Ray (Southeast Texas)
Beauty is truly in the eye of the beholder. I see clean, renewable energy and I love it!
Barry Schiller (North Providence RI)
But it is far from "clean" - it ruins farmland and in Rhode Island the same solar "farm" issue threatens loss of large tracts of woodland and the destruction of the creatures that live there. Similarly the transmission of "clean" hydro power from Quebec threatens mountain landscapes all across northern New England. There is no such thing as "clean" energy - they all have impacts from manufacture, siting, maintenance, transmission, disposal...though some, especially coal and oil, are worse than others.
Richard Schumacher (The Benighted States of America)

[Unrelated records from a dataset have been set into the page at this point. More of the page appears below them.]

Relaxed structures: Nb2WTiSi4

In Nb2WTiSi4, one W atom in 4 was replaced by Mo or Ta. All runs used one cell of 32 atoms, in which the atoms and the lattice relaxed.

Nb2WTiSi4 (Pmm2), relaxed in r2SCAN:
{"group": "Pmm2", "cell": {"a": 3.241, "b": 7.829, "c": 4.843}, "sites": [["Nb", "1c", 0.5, 0, 0.5144], ["Nb", "1d", 0.5, 0.5, 0.5192], ["Si", "2g", 0, 0.2486, 0.3701], ["Si", "2h", 0.5, 0.2533, 0.8983], ["Ti", "1a", 0, 0, 0.008], ["W", "1b", 0, 0.5, 0.0155]]}

Nb2WTiSi4 (Pmm2), relaxed in PBEsol:
{"group": "Pmm2", "cell": {"a": 3.157, "b": 7.906, "c": 4.841}, "sites": [["Nb", "1c", 0.5, 0, 0.5193], ["Nb", "1d", 0.5, 0.5, 0.5223], ["Si", "2g", 0, 0.2485, 0.3691], ["Si", "2h", 0.5, 0.2532, 0.89], ["Ti", "1a", 0, 0, 0.0139], ["W", "1b", 0, 0.5, 0.0204]]}

Nb2WTiSi4 (Pmm2), relaxed in HSE06:
{"group": "Pmm2", "cell": {"a": 3.218, "b": 7.817, "c": 4.835}, "sites": [["Nb", "1c", 0.5, 0, 0.5163], ["Nb", "1d", 0.5, 0.5, 0.5198], ["Si", "2g", 0, 0.2482, 0.3711], ["Si", "2h", 0.5, 0.2536, 0.8945], ["Ti", "1a", 0, 0, 0.0101], ["W", "1b", 0, 0.5, 0.0166]]}

Nb2WTiSi4 (Pmm2), relaxed in HSE12s:
{"group": "Pmm2", "cell": {"a": 3.226, "b": 7.796, "c": 4.818}, "sites": [["Nb", "1c", 0.5, 0, 0.5152], ["Nb", "1d", 0.5, 0.5, 0.519], ["Si", "2g", 0, 0.2484, 0.3718], ["Si", "2h", 0.5, 0.2536, 0.8956], ["Ti", "1a", 0, 0, 0.0092], ["W", "1b", 0, 0.5, 0.0159]]}

Mo substituting for W in Nb2WTiSi4 (Pmm2), 1 in 4, relaxed in r2SCAN:
{"group": "Fmm2", "cell": {"a": 12.983, "b": 15.649, "c": 9.676}, "sites": [["Mo", "4a", 0, 0, 0.2409], ["Nb", "8d", 0.1249, 0, 0.9899], ["Nb", "8d", 0.126, 0, 0.4916], ["Nb", "16e", 0.1251, 0.25, 0.4932], ["Si", "8c", 0, 0.1256, 0.5619], ["Si", "8c", 0, 0.1256, 0.0639], ["Si", "16e", 0.1237, 0.1233, 0.3006], ["Si", "16e", 0.1246, 0.1234, 0.8], ["Si", "16e", 0.2495, 0.1256, 0.0666], ["Ti", "8b", 0.25, 0.25, 0.2474], ["Ti", "8c", 0, 0.2499, 0.7454], ["W", "4a", 0, 0, 0.7407], ["W", "8d", 0.2494, 0, 0.2445]]}

Mo substituting for W in Nb2WTiSi4 (Pmm2), 1 in 4, relaxed in PBEsol:
{"group": "Fmm2", "cell": {"a": 12.638, "b": 15.804, "c": 9.675}, "sites": [["Mo", "4a", 0, 0, 0.2392], ["Nb", "8d", 0.1248, 0, 0.9886], ["Nb", "8d", 0.1256, 0, 0.4897], ["Nb", "16e", 0.1251, 0.25, 0.4905], ["Si", "8c", 0, 0.1257, 0.0651], ["Si", "8c", 0, 0.1257, 0.5638], ["Si", "16e", 0.124, 0.1232, 0.3047], ["Si", "16e", 0.1249, 0.1234, 0.8047], ["Si", "16e", 0.2497, 0.1257, 0.0661], ["Ti", "8b", 0.25, 0.25, 0.2437], ["Ti", "8c", 0, 0.2499, 0.7427], ["W", "4a", 0, 0, 0.7392], ["W", "8d", 0.2495, 0, 0.2411]]}

Mo substituting for W in Nb2WTiSi4 (Pmm2), 1 in 4, relaxed in HSE06:
{"group": "Fmm2", "cell": {"a": 12.896, "b": 15.619, "c": 9.661}, "sites": [["Mo", "4a", 0, 0, 0.238], ["Nb", "8d", 0.1253, 0, 0.9898], ["Nb", "8d", 0.1263, 0, 0.4913], ["Nb", "16e", 0.1253, 0.25, 0.4921], ["Si", "8c", 0, 0.126, 0.0619], ["Si", "8c", 0, 0.126, 0.5599], ["Si", "16e", 0.1226, 0.1229, 0.3026], ["Si", "16e", 0.1239, 0.1232, 0.8022], ["Si", "16e", 0.2496, 0.1256, 0.0674], ["Ti", "8b", 0.25, 0.25, 0.2469], ["Ti", "8c", 0, 0.2499, 0.7435], ["W", "4a", 0, 0, 0.738], ["W", "8d", 0.2493, 0, 0.2462]]}

Mo substituting for W in Nb2WTiSi4 (Pmm2), 1 in 4, relaxed in HSE12s:
{"group": "Fmm2", "cell": {"a": 12.92, "b": 15.576, "c": 9.626}, "sites": [["Mo", "4a", 0, 0, 0.239], ["Nb", "8d", 0.1252, 0, 0.9903], ["Nb", "8d", 0.1262, 0, 0.4916], ["Nb", "16e", 0.1252, 0.25, 0.4927], ["Si", "8c", 0, 0.1258, 0.5601], ["Si", "8c", 0, 0.1258, 0.0621], ["Si", "16e", 0.1229, 0.1229, 0.3019], ["Si", "16e", 0.1241, 0.1232, 0.8016], ["Si", "16e", 0.2496, 0.1255, 0.0666], ["Ti", "8b", 0.25, 0.25, 0.2472], ["Ti", "8c", 0, 0.2499, 0.7442], ["W", "4a", 0, 0, 0.739], ["W", "8d", 0.2494, 0, 0.246]]}

Ta substituting for W in Nb2WTiSi4 (Pmm2), 1 in 4, relaxed in r2SCAN:
{"group": "Fmm2", "cell": {"a": 13.091, "b": 15.67, "c": 9.63}, "sites": [["Nb", "8d", 0.1251, 0, 0.9914], ["Nb", "8d", 0.1255, 0, 0.4923], ["Nb", "16e", 0.1252, 0.2496, 0.4944], ["Si", "8c", 0, 0.1251, 0.5633], ["Si", "8c", 0, 0.1265, 0.0629], ["Si", "16e", 0.1239, 0.1241, 0.7996], ["Si", "16e", 0.1289, 0.1244, 0.2987], ["Si", "16e", 0.2497, 0.1258, 0.0641], ["Ta", "4a", 0, 0, 0.2467], ["Ti", "8b", 0.25, 0.25, 0.2468], ["Ti", "8c", 0, 0.2483, 0.2481], ["W", "4a", 0, 0, 0.7442], ["W", "8d", 0.2476, 0, 0.7422]]}

Ta substituting for W in Nb2WTiSi4 (Pmm2), 1 in 4, relaxed in PBEsol:
{"group": "Fmm2", "cell": {"a": 12.799, "b": 15.811, "c": 9.59}, "sites": [["Nb", "8d", 0.125, 0, 0.9899], ["Nb", "8d", 0.1256, 0, 0.4916], ["Nb", "16e", 0.1251, 0.2498, 0.4924], ["Si", "8c", 0, 0.1254, 0.5625], ["Si", "8c", 0, 0.1265, 0.0633], ["Si", "16e", 0.1242, 0.1241, 0.8029], ["Si", "16e", 0.1288, 0.1245, 0.3034], ["Si", "16e", 0.2495, 0.1259, 0.0638], ["Ta", "4a", 0, 0, 0.2451], ["Ti", "8b", 0.25, 0.25, 0.2443], ["Ti", "8c", 0, 0.2485, 0.2455], ["W", "4a", 0, 0, 0.7419], ["W", "8d", 0.2481, 0, 0.7403]]}

Ta substituting for W in Nb2WTiSi4 (Pmm2), 1 in 4, relaxed in HSE12s:
{"group": "Fmm2", "cell": {"a": 12.984, "b": 15.646, "c": 9.592}, "sites": [["Nb", "8d", 0.1249, 0, 0.9908], ["Nb", "8d", 0.1255, 0, 0.4922], ["Nb", "16e", 0.1251, 0.2497, 0.4933], ["Si", "8c", 0, 0.1253, 0.5622], ["Si", "8c", 0, 0.1266, 0.0631], ["Si", "16e", 0.124, 0.1238, 0.8016], ["Si", "16e", 0.1292, 0.1243, 0.3013], ["Si", "16e", 0.2496, 0.126, 0.0632], ["Ta", "4a", 0, 0, 0.2471], ["Ti", "8b", 0.25, 0.25, 0.2456], ["Ti", "8c", 0, 0.2483, 0.2471], ["W", "4a", 0, 0, 0.7434], ["W", "8d", 0.2478, 0, 0.741]]}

Indeed so. And, guess what: the energy source with the smallest environmental footprint by far is nuclear.
Maria (California)
Is there Koch Brothers money fueling this fight over fuel?
Elizabeth (NYC)
I'd also love to know the answer to that. As reported in the Times, the Kochs are fueling and funding opposition to public transit projects across the country and I wouldn't be at all surprised if their dark money is in this too.
bill (Seattle)
Hey Paul Jewell: Do you know what _is_ located in the greater Seattle area? The taxpayers who fund your subsidized county. Stop accepting more tax money from the state than you contribute, and maybe Seattle will be inclined to leave you alone in your rural impoverishment.
corvid (Bellingham, WA)
Wind farms in Kittitas County are probably a necessary evil, but it's true that they severely degrade the viewshed for many eyes. What was a formerly a near-natural expanse of land from the hills above Ellensburg to the Stuart Range of the Cascade Mountains now has an army of wildly spinning, gigantic robots seemingly marching across verdant slopes. Renewable energy is good in many ways, but it is often very imposing and inarguably ugly. Solar farms seem less intrusive on viewsheds and one's sense of place, but the echoes of the fight over wind farms have carried over to the current situation. The article implies that the debate is just another right/left conflict, but a careful read indicates that opinion is as varied as the modern Kittitas electorate. Seattle is far and away the economic engine of Washington state, and where its tendrils extend (predictably down I-90 east to Ellensburg), there will be struggles to adapt.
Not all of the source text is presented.